The Musical of Musicals (The Musical!) – Adelaide Fringe 2011 • Glam Adelaide

The Musical of Musicals (The Musical!) – Adelaide Fringe 2011

The show is thick with musical and textual references, hilariously parodying the original songs and shows. Everybody will find this extremely funny.

By

Presented by Toot! Toot!
Reviewed Tuesday 1st March 2011

http://www.adelaidefringe.com.au

Venue: La Boheme, 36 Grote Street, Adelaide
Season: 9:30pm Thursday 3rd, 5pm Saturday 12th, 5pm Sunday 13th March 2011
Duration: 90mins incl interval
Tickets: adults $28/conc $24
Bookings: Fringe TIX outlets or http://www.adelaidefringe.com.au

Take one story, then tell it in musical form five times, each in the style of a famous writer or team. With music by Eric Rockwell and lyrics by Joanne Bogart, that is the premise behind this production.
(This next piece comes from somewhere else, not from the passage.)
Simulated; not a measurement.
{"step": "Mo(NH)F3* + H* → Mo(NH)F2* + HF*", "face": "β-Mo₂N(001)", "about": "Part of a network of reactions for the thermal atomic layer deposition of Mo2N on itself. The slab was cut from the crystal at rev-vdW-DF2's lattice (a = 4.244, c = 7.987 Å), and is 10.3 Å thick, with its lowest 67% of atoms held and Mo and N outermost. In rev-vdW-DF2 it had the lowest surface energy of 12 endings with the film's own formula, of 8 low-index faces that aren't polar, each in its smallest cell. In rev-vdW-DF2's tests of this slab with Cl, CO and an adatom, a finer k-mesh than the energies' moved an energy of adsorption by up to 0.03 eV (1.3%), a wider cell (where the site was the same) by 0.01 eV (0.4%), and more held layers by 0.01 eV (0.6%), where the percentages are of those energies' mean size. In rev-vdW-DF2 3.5% of the bulk crystal's phonon modes are imaginary, down to 125i cm⁻¹, so it may distort, though this slab didn't. By that functional's static energies this ending would take up more N wherever the film is stable, so a lone fragment here binds to a face that would probably be partly covered. Vibrations are taken on a rigid slab, so by the reduced mass the stretch of a bond to one of its N, other than H's, can be a quarter or more too low. The film is taken to be this form of the crystal, though it may grow in another, or be amorphous.", "method": "Plane-wave PAW DFT in our DFT code. rev-vdW-DF2 made the structures and vibrations, from starts that learned potentials proposed, and r²SCAN+rVV10, optB88-vdW and RPBE are single points on those structures. optB88-vdW is close kin to rev-vdW-DF2, so their agreement shows little, and RPBE has no dispersion, so it binds large fragments too weakly. A star marks what is adsorbed. Each fragment is alone in its cell on a clean face, where a film that grows is crowded and rough. Energies are electronic, with no zero-point energy unless they say so. The slab is Mo72N36, with its lowest 72 atoms held, in a cell of 1.08 nm² by 27.5 Å, with a dipole correction. Its k-mesh is 2×2 shifted for structures and 3×3 shifted for energies, which are extrapolated from a Gaussian smearing of 0.2 eV. Each energy had a search for lower electronic states. rev-vdW-DF2's also tested for a magnet, and the other methods have spin only where it found one. Reactants and products are each at their lowest found, and apart, from runs that aren't among those timed here. Atoms count as bonded within 1.22 times the sum of their covalent radii plus 0.1 Å, and hollows of different stacking aren't told apart.", "search": "The learned potential PET-MAD began 18 scans and 40 guesses with the bonds half made, and refined the lowest, which it also tried at 24 other places. Another learned potential climbed from 32 copies of the lowest tops. DFT tried 3 of the lowest paths, and a lower one may exist. Moves between sites and conformers are taken to be faster than the step. One calculator jumped between all these structures, which is the likely cause of any warning on its trajectory's energy.", "known_errors": ["Against 15 barriers of small molecules on Ru, Rh, Ir and NiAl, derived from measurements (three are those of functionals that match molecular beams, one of them RPBE), the mean absolute error was 0.41 eV (46% of the mean size) in rev-vdW-DF2, 0.50 (55%) in r²SCAN+rVV10, 0.35 (39%) in optB88-vdW and 0.16 (18%) in RPBE. On average rev-vdW-DF2 put the 7 from the gas 0.56 eV (77%) too low, the 5 splittings on the surface 0.29 eV (31%) too low and the 3 recombinations 0.28 eV (22%) too high. In rev-vdW-DF2, 29 differences between them of over 0.2 eV (0.87 on average) were 58% off, and 86% had the right sign. So rev-vdW-DF2 missed our pass mark (0.2 eV and 25%, with differences under 50% off and 85% right in sign). RPBE met it. Trends between faces are barely tested. No measured case had a halogen, a precursor or a large ligand, or was on Mo or a silicide.", "In all 26 whole reactions that were checked against tabulated enthalpies (of metal halides, carbonyls and RuO₄), all four methods put the way from the gaseous precursor to the film too far uphill, by a mean 1.6 to 1.9 eV a molecule (47% to 57% of the mean size). Their spread doesn't show this error, and how it's shared among the steps is unknown.", "A random 162 steps were searched again on PET-MAD alone, about three times as hard and from another seed. In rev-vdW-DF2 its top was over 0.1 eV lower (about 14% of a typical barrier) in 24, and that much higher in 11. Only 10 of the lower ones were converged saddles that lead to the products, and those were at most 0.5 eV lower.", "As a test of the program alone, VASP made r²SCAN+rVV10 single points on the same structures for 83 steps of smaller fragments without spin. Its barriers differed from our DFT code's by a mean 0.003 eV (0.5% of their mean size), and by at most 0.01."], "outcome": "The top is a saddle that was converged on DFT's forces, with a negative curvature along its mode. DFT relaxations from its two sides gave the structures before and after it.", "top_above_the_reactants_eV": {"rev-vdW-DF2": 2.35, "r²SCAN+rVV10": 2.45, "optB88-vdW": 2.38, "RPBE": 2.26, "range": "0.19 eV, 8% of their mean size (0.10 eV without RPBE)"}, "reaction_energy_eV": {"rev-vdW-DF2": 1.87, "r²SCAN+rVV10": 2.01, "optB88-vdW": 1.91, "RPBE": 1.53, "range": "0.48 eV, 26% of their mean size (0.14 eV without RPBE)", "signs": "agree"}, "rates": {"about": "By transition-state theory, at kT/h over the highest in free energy of the top and the two sides, with no tunnelling, diffusion or count of equivalent paths. Where two fragments meet, a constant is per site, and is to be multiplied by both coverages. The adsorbate's atoms vibrate harmonically on a rigid slab, with imaginary modes and those under 50 cm⁻¹ raised to that, which understates the entropy of what is loosely bound.", "°C": [200, 300, 400], "forward": {"rev-vdW-DF2_zero_point_change_to_the_top_eV": -0.07, "rev-vdW-DF2_prefactor_over_the_top_at_300_°C_per_s": "4.5e+13", "log10_rate_constant_per_s": {"rev-vdW-DF2": [-10.7, -6.3, -3.3], "r²SCAN+rVV10": [-11.8, -7.3, -4.1], "optB88-vdW": [-11.0, -6.6, -3.5], "RPBE": [-9.7, -5.6, -2.6], "range": [2.1, 1.7, 1.5], "range_without_RPBE": [1.1, 1.0, 0.8]}}, "backward": {"rev-vdW-DF2_zero_point_change_to_the_top_eV": -0.15, "rev-vdW-DF2_prefactor_over_the_top_at_300_°C_per_s": "1.4e+12", "log10_rate_constant_per_s": {"rev-vdW-DF2": [8.6, 9.3, 9.8], "r²SCAN+rVV10": [9.0, 9.6, 10.0], "optB88-vdW": [8.8, 9.4, 9.9], "RPBE": [5.9, 7.1, 7.9], "range": [3.1, 2.5, 2.1], "range_without_RPBE": [0.4, 0.3, 0.2]}}}, "in_rev-vdW-DF2": {"apart": {"Mo(NH)F3*": "Mo to 4 Mo; F to 1 Mo (×3); N to 1 Mo", "H*": "H to 4 Mo", "Mo(NH)F2*": "Mo to 4 Mo; F to 1 Mo; N to 1 Mo", "HF*": "F to 1 Mo"}, "along_the_path": {"before": {"eV_against_the_top_on_the_structures_mesh": -2.26, "parting_Mo1–F4_Å": 2.03, "forming_F4–H7_Å": 2.98, "bonded": "Mo to 4 Mo; F to 1 Mo (×3); N to 1 Mo; H to 4 Mo"}, "top": {"eV_against_the_top_on_the_structures_mesh": 0.0, "parting_Mo1–F4_Å": 3.49, "forming_F4–H7_Å": 1.14, "bonded": "Mo to 4 Mo; F to 1 Mo (×3); N to 1 Mo"}, "after": {"eV_against_the_top_on_the_structures_mesh": -0.02, "parting_Mo1–F4_Å": 3.48, "forming_F4–H7_Å": 1.01, "bonded": "Mo to 4 Mo; F to 1 Mo (×3); N to 1 Mo"}}, "at_the_top": {"bonds_to_the_slab_Å": {"Mo1–Mo(s)": [2.6, 2.71, 2.79, 2.87], "F2–Mo(s)": [2.12], "F3–Mo(s)": [2.13], "F4–Mo(s)": [2.28], "N5–Mo(s)": [2.06]}, "own_bonds_Å": {"Mo1–F2": 2.06, "Mo1–F3": 2.11, "Mo1–N5": 1.85, "N5–H6": 1.02, "F4–H7": 1.14}, "bader_charge_e": -1.4, "bader_charges_e": {"Mo1": 1.18, "F2": -0.69, "F3": -0.69, "F4": -0.72, "N5": -1.16, "H6": 0.39, "H7": 0.29}, "work_function_eV": {"clean": 4.15, "with_it": 4.29}, "d_band_centre_of_the_bonded_atoms_when_clean_eV": -0.3, "largest_move_of_a_slab_atom_Å": 0.15, "wavenumbers_cm-1": "532i 110 113 120 151 178 187 204 219 252 306 400 417 457 476 495 507 670 763 767 3414", "structure_Å": "Mo1 0.00 0.00 1.53; F2 -1.53 -1.35 1.81; F3 1.19 -1.70 1.91; F4 -2.50 2.43 1.67; N5 1.15 1.43 1.78; H6 1.56 2.01 2.51; H7 -3.19 3.06 1.02; Mo(s) 1.32 1.53 -0.27; Mo(s) -1.64 -1.49 -0.30; Mo(s) -1.66 1.43 -0.20; Mo(s) 1.33 -1.41 -0.20"}}, "run_times": ["a search for a fragment's poses with the learned potential PET-MAD (114 atoms): 1,086 s on 16 vCPUs (Intel Xeon).", "a search for a step's saddles with the learned potential PET-MAD (115 atoms): 2,239 s on 16 vCPUs (AMD EPYC).", "rev-vdW-DF2 search for a saddle and its ends in our DFT code, with the learned potential PET-MAD choosing the steps (115 atoms): 1,833 s on 16 vCPUs (AMD EPYC).", "rev-vdW-DF2 relaxation of a slab in our DFT code (108 atoms): 56 s on 16 vCPUs (AMD EPYC).", "rev-vdW-DF2 single point on a slab in our DFT code, with a search for lower electronic states, 3 runs (108 to 115 atoms): 31 to 4,266 s each on 16 vCPUs (AMD EPYC, Intel Xeon).", "r²SCAN+rVV10 single point on a slab in our DFT code, with a search for lower electronic states, 2 runs (108 to 115 atoms): 227 to 264 s each on 16 vCPUs (AMD EPYC).", "optB88-vdW single point on a slab in our DFT code, with a search for lower electronic states, 2 runs (108 to 115 atoms): 95 to 139 s each on 16 vCPUs (Intel Xeon).", "RPBE single point on a slab in our DFT code, with a search for lower electronic states, 2 runs (108 to 115 atoms): 68 to 122 s each on 16 vCPUs (AMD EPYC, Intel Xeon).", "searches for saddles and their ends with a learned potential, and not DFT (115 atoms): 17 s on one shared H100.", "rev-vdW-DF2 force constants of an adsorbate by finite differences in our DFT code, 2 runs (115 atoms): 567 to 719 s each on 16 vCPUs (AMD EPYC, Intel Xeon)."]}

The tale is told in the distinctive styles of Rogers and Hammerstein, Stephen Sondheim, Jerry Herman, Andrew Lloyd Webber and, finally, Kander and Ebb. The five versions are titled Corn!, A Little Complex, Dear Abby!, Aspects of Junita and Speakeasy.

The basic story is simple, and as old as the hills. It underpins just about every creaky old melodrama you have ever seen. June cannot pay her rent and the evil landlord, Jitter, is about to evict her, unless she succumbs to his dastardly advances. She looks to the hero, Billy, for his help, and to an older woman, Abby, for advice.

The finale turns briefly to Marvin Hamlisch and Michael Bennett with the song, Done, parodying One from A Chorus Line.

Fiona DeLaine, Mark DeLaine, Benjamin Finn and Michaela Lucas play, respectively, the various incarnations of June, Billy, Jitter and Abby, accompanied by Angela Welsh at the piano. Director, Hayley Horton, and choreographer, Fiona DeLaine, have done about as much as they can to inject movement and dance into the limited space offered by the small stage at the intimate La Bohème. Even with the small stage, the cast still manage to fit in a ‘dream sequence’ ballet and make clear reference to the routines of choreographer, Bob Fosse. Musical director, Mark DeLaine has done a fine job, too, with capturing the differing singing styles from the various eras.

For those uninitiated in the vast expanse of the genre of Musical Theatre, this show will still prove to be a load of fun but, for those with a more intimate knowledge of the composers and their many shows and songs, there is much more to be had in this production. The show is thick with musical and textual references, hilariously parodying the original songs and shows. Everybody will find this extremely funny but, if you are a Musical aficionado and catch on to all of the references, then it is almost one continual laugh from start to finish.

The four talented performers bring plenty of energy and enthusiasm to their various roles and, since they seem to be having a lot of fun with it, that comes across and they carry the audience along with them on that wave of enjoyment. They are all trained and experienced performers with plenty of skill as singers and an obvious knowledge of musical theatre enabling them to bring out all of the humour and even, here and there, make reference to particular performers associated with certain musicals.

I hear that this show is sold out, but try the ticket outlets anyway. You might be lucky. If not, then keep your fingers crossed that it gets another outing during the Cabaret Fringe later this year. This is one that deserves a much wider audience.